I spoke on Implementing Your Open Source Business Strategy http://linuxworldexpo.com/live/12/conference//tracks/tracksessions/Legal+and+Licensing/QMONYB00BIOE. The audience was very interesting: although we had some open source companies, most of the attendees were traditional software companies who are trying to learn about implementing open source strategies. This shift is consistent with my experience working with software companies in Silicon Valley and around the world: open source software is becoming part of the mainstream software industry. We have recently seen this trend among large companies: Adobe Systems, Inc. released Flex and Nokia releasing the Symbian operating system under an open source license. This is consistent with the conclusion of the CEOs and senior executives of the Open Source Think Tank 2008 http://thinktank.olliancegroup.com/ and the recent Open Source Alliance survey http://www.opensolutionsalliance.org/.

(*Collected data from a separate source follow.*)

## gaseous FeCpH(CO)2⁻, doublet, anion of: dicarbonyl(cyclopentadienyl)hydridoiron
ωB97X-D3(BJ) results
Hirshfeld spin density on the terminal H of the central Fe atom: -0.03
minimum Hirshfeld spin population of an individual coordinated CO: -0.01
max Hirshfeld ρ_spin on one CO ligand: 0.04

Experiment gives Sr2SnO4 (Cmce) an optical gap of 4.6 eV (roughly, at an unstated temperature, by optical absorption). Within HSE06@PBE, Ruddlesden-Popper Sr2SnO4 (I4/mmm) is found to have a calculated energy gap of 4.5 eV.
Ga2AlSb3 (Imm2) (at 3 GPa) was studied in PBE0@PBE, where its calculated energy gap equals 1.8 eV.
GeSb2S2Te2 (Cm) was studied in LDA (remark: without LO-TO splitting), where its highest phonon wavenumber at q = 0 (without LO–TO splitting) equals 297 cm^-1.
Within EAM (force field), Co₃Pd₂Ni₃ (Pm, #6) is found to have a Hill-averaged shear modulus G_H of 56.04 GPa, an isotropic Young's modulus in the Voigt–Reuss–Hill (VRH) scheme of 150.6 GPa, a ν_VRH of 0.343, a v_L (polycrystal) of 4.932 km s⁻¹, a transverse acoustic velocity v_T in polycrystalline form of 2.409 km s⁻¹ and a Debye temperature from elastic constants of 350.4 K.
Zn₄SeS₃ (P-43m, #215) (pressure: 15 GPa) was studied in GW (G₀W₀@PBE), where its calculated minimum direct band gap equals 3.275 eV.
Y₂GeSiO₇ (Cm, #8) (uniaxially strained by +2% along [001], zero transverse strain) was studied in GGA-PBE, where its calculated minimum direct band gap equals 4.487 eV.
Nb2CrN3 (P-6m2) was studied in PET-OMat-S (machine-learned potential), where its C44 equals 111.8 GPa, its ν_VRH equals 0.257, its v_L (polycrystal) equals 7.986 km s⁻¹, its transverse acoustic velocity v_T in polycrystalline form equals 4.566 km s⁻¹ and its Debye temperature from elastic constants equals 695.0 K.
Within MACE-MPA-0 (machine-learned potential), NiSi2 (Fm-3m) (+2.4% biaxial strain in the (001) plane) (remark: without LO-TO splitting) is found to have a highest phonon wavenumber at q = 0 (without LO–TO splitting) of 291 cm^-1.
Within HSE06@PBE, Mo2S3Te (P3m1) is found to have a calculated minimum direct band gap of 1.493 eV.
A two-dimensional structure of ReMoS₄ was studied in HSE06@PBE, where its E_vac − E_VBM equals 5.1 eV.
Measurements on unstrained KZnF3 (cubic perovskite, Pm-3m) find a highest zone-centre phonon of 440 cm⁻¹ (highest of three infrared-active f1u modes, infrared absorption). Within GGA-PBE, cubic perovskite KZnF₃ (Pm-3m, #221) (under uniaxial strain of -0.8% in the [001] direction) (remark: without LO-TO splitting) is found to have a highest phonon wavenumber at q = 0 (without LO–TO splitting) of 395 cm^-1.
In experiments on unstrained Sr2GaTaO6 (I4/m), a = 5.575, c = 7.895 Å (295 K, neutron powder diffraction). Within GGA-PBE, Sr₂GaTaO₆ (I4/m, #87) (+0.5% isotropic strain within the (001) plane) is found to have a lattice parameter a of 5.647 angstrom, a cell parameter along the c axis of 7.990 angstrom, a ρ of 6.802 g/cm3, a mean NN distance of 2.130 angstrom, a shortest center-to-vertex distance in the O coordination polyhedron of 1.995 angstrom and a longest O–neighbour distance in the first coordination sphere of 2.023 angstrom.
Within GGA-PBEsol, IrNiGeSi (Pmn2₁, #31) is found to have a mean atomic volume of 14 Å³ per atom.
Within HSE06, ZnCuO₂ (P4/mmm, #123) (cell parameters taken from ZnCdO₂) is found to have a maximum site-projected spin moment of 0.795 Bohr magnetons.
Fe4AsP (P4mm) (+1.2% biaxial strain in the (001) plane) was studied in GGA-PBEsol, where its electronic density of states near the Fermi level (within about 0.4 eV) equals 0.998 states/eV per atom, its maximum site-projected spin moment equals 2.032 Bohr magnetons and its average in-plane stress (tensile positive) equals 3.055 GPa.
Ru₂IrAg (C2/m, #12) was studied in GGA-PBE, where its electronic density of states near the Fermi level (within about 0.2 eV) equals 1.335 states/eV per atom and its ⟨v_F⟩ equals 2.997 10⁵ m/s.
First-principles data

amorphous InGaZnO4, O atom (bonded to 1 In and 2 Ga; 3.04 Å from the defect) at interstitial H (charge -1; as H on metal; nearest metals Ga at 1.9 Å, In at 1.9 Å, Ga at 3.2 Å, Ga at 3.2 Å and Ga at 3.4 Å)
functional: DFT (r2SCAN)
remark: such values missed their lab check; a learned potential made the glass; usually not the lowest form at this charge; includes a lasting rearrangement of the glass; the sign means little, as η is near 1
electric quadrupole coupling constant C_Q of the O-17 nucleus: -3.41 MHz
quadrupolar asymmetry parameter η_Q: 0.98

{"compound": "Sn4O4TeS3", "space_group": "I4mm, #107", "method": "rev-vdW-DF2", "volume [Å³ per atom]": 17}
{"compound": "PtMgF6", "space_group": "P-31c, #163", "method": "HSE06", "remark": "doubtful: it includes the strain energy of another functional's geometry", "E_form [eV atom⁻¹]": -2.3}
{"compound": "Sn4P5N3", "space_group": "R3", "method": "r2SCAN", "E_form [eV atom⁻¹]": 0.2}
{"compound": "InZn2Pd3", "space_group": "P4/mmm, #123", "system": "-2.4% [100] uniaxial strain", "method": "r2SCAN", "theoretical bandgap [eV]": 0.0}
{"compound": "PtI3 (platinum triiodide)", "space_group": "P321, #150", "method": "LAK", "D(E) averaged from about 0.4 eV below to about 0.4 eV above EF [states/eV per atom]": 0.586}
{"compound": "AlNd2NO3", "space_group": "I4mm, #107", "method": "PBEsol", "volume [Å³ per atom]": 12, "lab value": "volume = 12.28 Å³/atom (diffraction)"}
{"compound": "NiCo4", "space_group": "Immm, #71", "method": "EAM (force field)", "remark": "without LO-TO splitting", "maximum zone-center phonon frequency (no LO-TO splitting) [cm⁻¹]": 321}
{"compound": "InBNP", "space_group": "C2/m, #12", "method": "HSE03", "electron effective mass [m₀]": 0.52}
{"compound": "Sn8Ni7Cu", "space_group": "P-3m1, #164", "method": "r2SCAN", "volume [Å³ per atom]": 17}
{"compound": "VK3Te4", "space_group": "I-43m, #217", "method": "r2SCAN+D3(BJ)-ATM", "E_form [eV atom⁻¹]": -0.9}
{"compound": "Ru2SrSiP", "space_group": "I4mm, #107", "method": "r2SCAN", "volume [Å³ per atom]": 18}
{"compound": "NbW2Re4", "space_group": "I4mm", "method": "LDA", "remark": "doubtful: it includes the strain energy of another functional's geometry", "E_form [eV atom⁻¹]": 0.1}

monoclinic thallium nickel cobalt oxide TlNiCo$_{3}$O$_{8}$ (C2/m) by r²SCAN+U => average volume of thallium atoms by Bader partitioning 19.3 Å3, average volume of nickel atoms by Bader partitioning 7.7 Å3, average volume of cobalt atoms by Bader partitioning 6.9 Å3, average volume of oxygen atoms by Bader partitioning 12.7 Å3
monoclinic intermetallic La$_{2}$RhZn (P2/m) by r²SCAN => 400–700 nm absorption cross section per volume of a sphere in water in the small-particle limit 16 μm²/μm³, 700–1350 nm absorption cross section per volume of a sphere in water in the small-particle limit 5.2 μm²/μm³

| crystal | space group | case | theory | theoretical energy gap [eV] |
|---|---|---|---|---|
| TiPt2(0 1 0) surface | Immm | thickness t = 11.3 Å | r2SCAN+SOC | 0.00 |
Simulation summary

At the SevenNet-l3i5 (machine-learned potential) level, CsTaAs2O8 (C2/m) shows an atomic volume of 19.1 A^3/atom.

According to r2SCAN+D3(BJ), VAl₅ (P6₃22, No. 182) has an atomic volume of 14.8 A^3/atom.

DFT results

S1 Se1 Sn1 [No. 127] by r2SCAN meta-GGA -> atomic volume 24 Å³ per atom
Ba2 O3 Zn1 [No. 71], uniaxial strain ∥ [100]: +2% by DFT (PBEsol) -> hole eff. mass (directional harmonic avg.) 1.426 m_e, strain energy E_s 1.751 meV atom⁻¹, stress along the uniaxial loading direction (positive for tension) 1.763 GPa
Ag3PSe4 [Pmn21], +3% biaxial strain in the (001) plane by HSE06 hybrid DFT (remark: doubtful: this method may have relaxed the cell to another structure than the given one) -> calculated direct band gap 1.339 eV, strain energy E_s 9.393 meV atom⁻¹, avg. in-plane stress (+ = tension) 1.931 GPa
Hf4 S2 Se10 Ti1 Zr1 [No. 1], biaxially strained by +2% in the (001) plane by MACE-MPA-0+D3(BJ) (machine-learned potential) -> atomic volume 24 Å³ per atom
Si4 Ta1 Zr5 [No. 83] by PET-OMAD-S (machine-learned potential) -> B_0 131 GPa
fluorite calcium difluoride, +1% axial strain along [111] at fixed cross-section by WC -> effective mass of electrons 0.55 m_e
MgNbOsAl [F-43m] by DFT-LDA -> frequency of the lowest Γ-point optical mode (negative values denote imaginary frequencies) 174.5 cm-1
Se2 Ta1 Te2 Zr1 [No. 164] by optB86b-vdW (remark: doubtful: it includes the strain energy of another functional's geometry) -> heat of formation -0.8 eV atom⁻¹
ordered GaI0.5Br0.5 [No. 12], biaxially strained by -1.6% in the (001) plane by HSE06+D3 -> a 8.782 angstrom, length of lattice vector b 4.548 angstrom, length of lattice vector c 14.64 angstrom, mass density 4.053 g cm⁻³, mean nearest-neighbour distance 2.543 angstrom, minimum first-shell distance around Br 2.554 angstrom
Al2 Ge4 La2 Sr1 [No. 1], P1 ordering by r2SCAN meta-GGA -> mass density 5.540 g cm⁻³, mean nearest-neighbour distance 2.731 angstrom, a 6.363 angstrom, length of lattice vector b 8.466 angstrom, length of lattice vector c 9.068 angstrom
α-silver gallate [No. 166], biaxially strained by +1.5% in the (0001) plane by MVS (remark: doubtful) -> hole eff. mass (directional harmonic avg.) 1.083 m_e
Cu1 Nb8 Ni3 [No. 12] by HSE06 hybrid DFT -> heat of formation 0.0 eV atom⁻¹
Simulation summary

tetragonal Ni2Si (#139), on the lattice of Pt2Si | SevenNet-0 (machine-learned potential) (remark: doubtful; without LO-TO splitting) | top optical phonon 229 cm⁻¹
CaMgHfGe2 (Cmmm) | MACE-MPA-0 (machine-learned potential) (remark: without LO-TO splitting) | top optical phonon 238 cm⁻¹
Sc2Se2Te, sheet, +1.2% biaxial strain in its plane | r²SCAN (remark: without LO-TO splitting) | top optical phonon 266 cm⁻¹
rhombohedral Ba2BiSbO6, -0.8% biaxial strain in the (10-10) plane | GGA-PBEsol (remark: without LO-TO splitting) | top optical phonon 661 cm⁻¹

Simulation summary

DFT-PBEsol predicts that InGa$_{2}$Al$_{3}$AsP$_{5}$ (space group Cm) has a hole effective mass (harmonic mean over directions) of 0.293 mₑ, an isotropic shear modulus μ (Hill approximation) of 42.58 GPa, a Young's modulus E in the Hill approximation of 108.4 GPa, a maximum zone-centre vibrational frequency of the computational cell of 422.6 cm⁻¹ and a mixing energy relative to InGa$_{2}$Al$_{3}$As$_{6}$ and InGa$_{2}$Al$_{3}$P$_{6}$ in the Cm structure of 5.612 meV per atom.
DFT-PBEsol gives a (110) slab of HfCd (about 9 Å thick ({100} on the underlying cubic axes), with Ga for the outermost Cd) a mean NN distance of 2.940 Å, a separation of the outermost nuclei along the surface normal of 6.186 Å and a shortest interatomic distance between a substituted site and the remainder of the film of 2.951 Å.
PW91 gives MoRu$_{5}$ (space group P$\bar{6}$m2) an average DOS within approximately ±0.4 eV of the Fermi level of 0.879 states/eV per atom.
RPBE+D3 predicts that InAlO3 (space group R3) has a volume of 11 Å3/atom.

One of the most interesting presentations was by Bob Sutor from IBM. Bob reviewed the history of IBM’s involvement with Linux and then went on to discuss the future (you can see his slides at http://www.sutor.com/newsite/blog-open/?p=2446). His predictions are as follows:

1. The desire to be “green” will drive use of Linux with hardware optimized to reduce energy use

2. Linux will not be replaced by another open source operating system

3. Linux will expand on many hardware platforms but x86 will be less important; the use of Linux will be less visible through SAAS and cloud computing where the operating system is not clear

4. The concept of Linux desktop will shift as Web 2.0 and new technologies will change the concept of desktop

5. The path of SMB adoption is unclear: will they adopt open platforms vs. cloud computing

6. The adoption of new FOSS licenses will probably slow down and the adoption of licenses will focus on the five or six most frequently used licenses, but products will be issued under multiple licenses increasing complexity of legal issues

7. Open standards in licenses will grow and a model similar to Creative Commons will evolve

8. Proprietary applications will be developed for Linux, but some industries (such as education and health care) will continue to develop open source applications specific to that industry

I think that most of these predictions are very insightful. However, I don’t agree with his seventh predictions on licensing. As the General Counsel of the Open Source Initiative for many years and being involved in our efforts to reduce license proliferation, I think that the legacy of multiple licenses (we now have more OSI approved licenses than when I started) will be difficult to overcome. Sadly, I think that we are beyond the point where we can take the rational approach adopted by Larry Lessig in the Creative Commons. The existing licenses have such strong backing that the adoption of a new “cleaner” approach is not likely to be successful. I hope I am wrong, but habit is hard to overcome.